My friend Jackie said recently: “You can’t be in a bad mood when listening to Jack Johnson.” I gather that she had been having a bad day at work and put in her earphones (the adult version of covering your ears and going, “Blah Blah Blah Blah I’m NOT LISTENING!”) And she Jack-Johnsoned herself right into a better mood.
I feel the same way about Willie Nelson.
I had just been thinking that you can’t be in a bad mood when listening to Willie Nelson. It was the day I was marveling over my revamped iTunes and playing some new music that someone had given us. I got down to the W’s and discovered that my Willie Nelson music collection has grown considerably.
Willie has always been the music I put on when I need to put all my troubles into perspective. It’s kind of hard to worry about your kids’ grades, retirement savings, or your decision to go with Huntington Beige instead of Monroe Bisque in the back bedrooms, when you’re listening to a guy who wears the same black t-shirt every day and whose sister brushes out his braids every night in the bus.
Suicide prevention counselors should use Willy in cheer-up sessions. Who could contemplate ending it all when you hear “There are worse things than being alone” and “If the world keeps on turning as I’m sure it’s bound to do, I’ll keep on loving you” and “I gotta get drunk and I sure do dread it, ‘cause I know just what I’m gonna do.” Perspective, people; ever heard of it?
It’s going to be a sad day when Willy Nelson dies.
I know he’s human and he has a lifespan of only slightly longer than regular middle-class people. (From what I understand, the rich-and-famous live longer because they have “people to do that” when it comes to stress, driving on the freeway, heavy lifting, and other unhealthy, life-shortening tasks. Although I understand Willie does his own taxes now.)
Maybe because Willie and my mom had a moment in 1982, he holds a special place in my heart.
When I was a reporter in Coshocton, Ohio, I got backstage passes for an outdoor concert headlined by Willie Nelson. Picture this concert using these elements: Rural BF Middle-of-Nowhere Township, Ohio + beer + the heat of summer + beer + girls with no bras and in some cases no tops at all + beer + country music + pouring rain at the very end + beer.
Yeah, I took my mom to that.
It was memorable on a couple of fronts, but she forgot all about the goings-on in the “audience” when she got to meet Willie Nelson. (Sorry but I just had to put “audience” in italics and quotes. I don’t know what stand-alone word to use for the group of rednecks with drinking/drug problems that had gathered in that field.)
We got to the concert fairly early and some other nondescript bands were playing. We were shown to the “backstage” area (again in quotes and italics, because it was a cordoned-off patch of dirt with a fold-up table, a couple of chairs and a cooler of complimentary beers. An open air Green Room, as it were).

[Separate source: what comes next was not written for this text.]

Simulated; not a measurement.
{"step": "cyclo[C(CH2CH3)CH2CH2CH2CH2]* → cyclo[C(CH2CH3)CH2CH2CH2CH]* + H*", "face": "Ru(0001)", "about": "Part of a network of reactions for the thermal atomic layer deposition of Ru on itself. The slab was cut from the crystal at rev-vdW-DF2's lattice (a = 2.711, c = 4.276 Å), and is 6.4 Å thick, with its lowest 50% of atoms held. In rev-vdW-DF2's tests of this slab with Cl, CO and an adatom, a finer k-mesh than the energies' moved an energy of adsorption by up to 0.01 eV (0.5%), a wider cell (where the site was the same) by 0.01 eV (0.6%), and more held layers by 0.07 eV (3.3%), where the percentages are of those energies' mean size.", "method": "Plane-wave PAW DFT in our DFT code. rev-vdW-DF2 made the structures and vibrations, from starts that learned potentials proposed, and r²SCAN+rVV10, optB88-vdW and RPBE are single points on those structures. optB88-vdW is close kin to rev-vdW-DF2, so their agreement shows little, and RPBE has no dispersion, so it binds large fragments too weakly. A star marks what is adsorbed. Each fragment is alone in its cell on a clean face, where a film that grows is crowded and rough. Energies are electronic, with no zero-point energy unless they say so. The slab is Ru64, with its lowest 32 atoms held, in a cell of 1.02 nm² by 25 Å, with a dipole correction. Its k-mesh is 2×2 shifted for structures and 3×3 shifted for energies, which are extrapolated from a Gaussian smearing of 0.2 eV. Each energy had a search for lower electronic states. rev-vdW-DF2's also tested for a magnet, and the other methods have spin only where it found one. Reactants and products are each at their lowest found, and apart, from runs that aren't among those timed here. Atoms count as bonded within 1.22 times the sum of their covalent radii plus 0.1 Å, and hollows of different stacking aren't told apart.", "search": "The learned potential PET-MAD began 18 scans and 40 guesses with the bonds half made, and refined the lowest, which it also tried at 24 other places. Another learned potential climbed from 32 copies of the lowest tops. DFT tried 3 of the lowest paths, and a lower one may exist. Moves between sites and conformers are taken to be faster than the step. One calculator jumped between all these structures, which is the likely cause of any warning on its trajectory's energy.", "known_errors": ["Against 15 barriers of small molecules on Ru, Rh, Ir and NiAl, derived from measurements (three are those of functionals that match molecular beams, one of them RPBE), the mean absolute error was 0.41 eV (46% of the mean size) in rev-vdW-DF2, 0.50 (55%) in r²SCAN+rVV10, 0.35 (39%) in optB88-vdW and 0.16 (18%) in RPBE. On average rev-vdW-DF2 put the 7 from the gas 0.56 eV (77%) too low, the 5 splittings on the surface 0.29 eV (31%) too low and the 3 recombinations 0.28 eV (22%) too high. In rev-vdW-DF2, 29 differences between them of over 0.2 eV (0.87 on average) were 58% off, and 86% had the right sign. So rev-vdW-DF2 missed our pass mark (0.2 eV and 25%, with differences under 50% off and 85% right in sign). RPBE met it. Trends between faces are barely tested. No measured case had a halogen, a precursor or a large ligand, or was on Mo or a silicide.", "A random 162 steps were searched again on PET-MAD alone, about three times as hard and from another seed. In rev-vdW-DF2 its top was over 0.1 eV lower (about 14% of a typical barrier) in 24, and that much higher in 11. Only 10 of the lower ones were converged saddles that lead to the products, and those were at most 0.5 eV lower.", "As a test of the program alone, VASP made r²SCAN+rVV10 single points on the same structures for 83 steps of smaller fragments without spin. Its barriers differed from our DFT code's by a mean 0.003 eV (0.5% of their mean size), and by at most 0.01."], "outcome": "The top is a saddle that was converged on DFT's forces, with a negative curvature along its mode. DFT relaxations from its two sides gave the structures before and after it. The saddle's mode hardly changes the reacting C–H distance, so it's mainly another motion, such as a turn, a slide or an approach to the slab.", "top_above_the_reactants_eV": {"rev-vdW-DF2": 0.21, "r²SCAN+rVV10": 0.21, "optB88-vdW": 0.22, "RPBE": 0.13, "range": "0.09 eV, 47% of their mean size (0.01 eV without RPBE)"}, "reaction_energy_eV": {"rev-vdW-DF2": -0.8, "r²SCAN+rVV10": -0.9, "optB88-vdW": -0.65, "RPBE": -0.7, "range": "0.25 eV, 33% of their mean size (0.25 eV without RPBE)", "signs": "agree"}, "rates": {"about": "By transition-state theory, at kT/h over the highest in free energy of the top and the two sides, with no tunnelling, diffusion or count of equivalent paths. Where two fragments meet, a constant is per site, and is to be multiplied by both coverages. The adsorbate's atoms vibrate harmonically on a rigid slab, with imaginary modes and those under 50 cm⁻¹ raised to that, which understates the entropy of what is loosely bound.", "°C": [200, 300, 400], "forward": {"rev-vdW-DF2_zero_point_change_to_the_top_eV": -0.02, "rev-vdW-DF2_prefactor_over_the_top_at_300_°C_per_s": "7.7e+12", "log10_rate_constant_per_s": {"rev-vdW-DF2": [10.9, 11.3, 11.5], "r²SCAN+rVV10": [10.9, 11.2, 11.5], "optB88-vdW": [10.7, 11.1, 11.4], "RPBE": [11.7, 12.0, 12.1], "range": [1.0, 0.9, 0.7], "range_without_RPBE": [0.2, 0.2, 0.1]}}, "backward": {"rev-vdW-DF2_zero_point_change_to_the_top_eV": 0.09, "rev-vdW-DF2_prefactor_over_the_top_at_300_°C_per_s": "9.1e+12", "log10_rate_constant_per_s": {"rev-vdW-DF2": [1.2, 3.3, 4.7], "r²SCAN+rVV10": [0.1, 2.4, 4.0], "optB88-vdW": [2.6, 4.4, 5.7], "RPBE": [3.2, 4.9, 6.1], "range": [3.1, 2.5, 2.1], "range_without_RPBE": [2.5, 2.0, 1.7]}}}, "in_rev-vdW-DF2": {"apart": {"cyclo[C(CH2CH3)CH2CH2CH2CH2]*": "C to 1 Ru", "cyclo[C(CH2CH3)CH2CH2CH2CH]*": "H to 1 Ru (×2); C to 1 Ru; C to 2 Ru", "H*": "H to 3 Ru"}, "along_the_path": {"before": {"eV_against_the_top_on_the_structures_mesh": -0.17, "parting_C9–H10_Å": 1.14, "bonded": "C to 1 Ru; H to 1 Ru"}, "top": {"eV_against_the_top_on_the_structures_mesh": 0.0, "parting_C9–H10_Å": 1.16, "bonded": "C to 1 Ru"}, "after": {"eV_against_the_top_on_the_structures_mesh": -0.35, "parting_C9–H10_Å": 2.13, "bonded": "H to 1 Ru; C to 1 Ru (×2); H to 3 Ru"}}, "at_the_top": {"bonds_to_the_slab_Å": {"C8–Ru(s)": [2.17]}, "own_bonds_Å": {"C1–C5": 1.54, "C5–C8": 1.52, "C8–C9": 1.52, "C9–H10": 1.16, "C9–C12": 1.54, "C12–C15": 1.53, "C8–C18": 1.54, "C15–C18": 1.53}, "bader_charge_e": -0.12, "bader_charges_e": {"C1": 0.02, "C5": 0.03, "C8": -0.13, "C9": -0.04, "C12": 0.04, "C15": 0.03, "C18": 0.01}, "work_function_eV": {"clean": 5.3, "with_it": 4.01}, "d_band_centre_of_the_bonded_atoms_when_clean_eV": -1.46, "largest_move_of_a_slab_atom_Å": 0.18, "wavenumbers_cm-1": "103i 39 65 69 113 147 173 195 222 264 325 353 496 537 591 676 770 793 815 834 899 911 923 969 982 1002 1014 1065 1094 1125 1136 1149 1186 1206 1241 1267 1276 1290 1302 1323 1339 1353 1388 1419 1428 1436 1448 2146 2559 2566 2626 2806 2916 2928 2942 2967 2988 2995 3006 3018", "structure_Å": "C1 0.00 0.00 4.12; H2 0.81 -0.72 4.29; H3 0.34 0.98 4.49; H4 -0.87 -0.32 4.72; C5 -0.36 0.04 2.63; H6 -0.51 -1.01 2.29; H7 0.57 0.41 2.10; C8 -1.57 0.87 2.24; C9 -2.92 0.29 2.67; H10 -3.60 0.07 1.75; H11 -2.83 -0.71 3.13; C12 -3.62 1.35 3.52; H13 -4.72 1.33 3.43; H14 -3.36 1.18 4.58; C15 -3.01 2.67 3.05; H16 -3.13 3.51 3.75; H17 -3.55 3.01 2.12; C18 -1.56 2.32 2.74; H19 -0.95 2.40 3.66; H20 -1.07 3.09 2.07; Ru(s) -2.17 0.62 0.16"}}, "run_times": ["a search for a fragment's poses with the learned potential PET-MAD (84 atoms): 351 s on 16 vCPUs (AMD EPYC).", "a search for a step's saddles with the learned potential PET-MAD (84 atoms): 846 s on 16 vCPUs (AMD EPYC).", "rev-vdW-DF2 search for a saddle and its ends in our DFT code, with the learned potential PET-MAD choosing the steps, 2 runs (84 atoms): 120 to 2,824 s each on 16 vCPUs (AMD EPYC).", "rev-vdW-DF2 relaxation of a slab in our DFT code (64 atoms): 29 s on 16 vCPUs (AMD EPYC).", "rev-vdW-DF2 single point on a slab in our DFT code, with a search for lower electronic states, 3 runs (64 to 84 atoms): 18 to 319 s each on 16 vCPUs (AMD EPYC).", "r²SCAN+rVV10 single point on a slab in our DFT code, with a search for lower electronic states, 2 runs (64 to 84 atoms): 115 to 132 s each on 16 vCPUs (AMD EPYC).", "optB88-vdW single point on a slab in our DFT code, with a search for lower electronic states, 2 runs (64 to 84 atoms): 35 to 56 s each on 16 vCPUs (AMD EPYC).", "RPBE single point on a slab in our DFT code, with a search for lower electronic states, 2 runs (64 to 84 atoms): 31 to 44 s each on 16 vCPUs (AMD EPYC).", "searches for saddles and their ends with a learned potential, and not DFT (84 atoms): 24 s on one shared H100.", "rev-vdW-DF2 force constants of an adsorbate by finite differences in our DFT code, 4 runs (84 atoms): 405 to 543 s each on 16 vCPUs (AMD EPYC)."]}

My mom walked over to a gate near the back of stage left. On the other side of the gate was a field and a dirt road. When she learned that this was where Willie’s bus was going to pull up and where he was going to walk to get onstage, she planted herself front and center at that gate.
She didn’t move to get some complimentary backstage food. She didn’t move to get a drink of water, let alone a free beer. I brought her sustenance until others started to gather near the gate and then I joined her. Over the next few hours, the crowd got larger, there was a little bit of pushing and obnoxious behavior, but my mom stayed put. Front and center of the gate.
Sure enough, after a long time, here came that big black bus with the airbrush Indian scenes on the side. After a long, long wait, some people started to get out of the bus.
And then here comes Willie, walking straight up to the gate. He saw the crowd waiting for him and smiled and walked up closer. And then he saw my mom. And I’m not kidding, his face lit up. He looked like he recognized her. He walked straight up to her with his hands out and took her hands in his and said, “Good to see you” or something like that.
I was too busy snapping photos of him over my mom’s head to register what he actually said. I was stunned by his reaction at seeing my mom, a woman in her late 50s, shorter than anyone else at the gate (and probably at the whole concert for that matter.) But he was genuinely glad to see her.
I heard Michael Keaton tell a similar story about his mom and Pope John Paul II. That his excellency treated old Mrs. Keaton like she was the most special person in his supremely important life right at that moment. And that forever after that, actor Michael Keaton had a respect for the pope that is unique to people who treat your mom right.
I don’t know about the pope, but I think Willie was glad to see my mom because she was close to his own age, she was dressed like a normal person and she wasn’t blotto drunk in the middle of an August day. Plus my mom had FRIENDLY LADY written all over her face. Everyone liked her.
So when I hear Willie, I think of him as one of my mom’s friends. And cheerful perspective music or not, it’s going to be a sad day when he’s gone.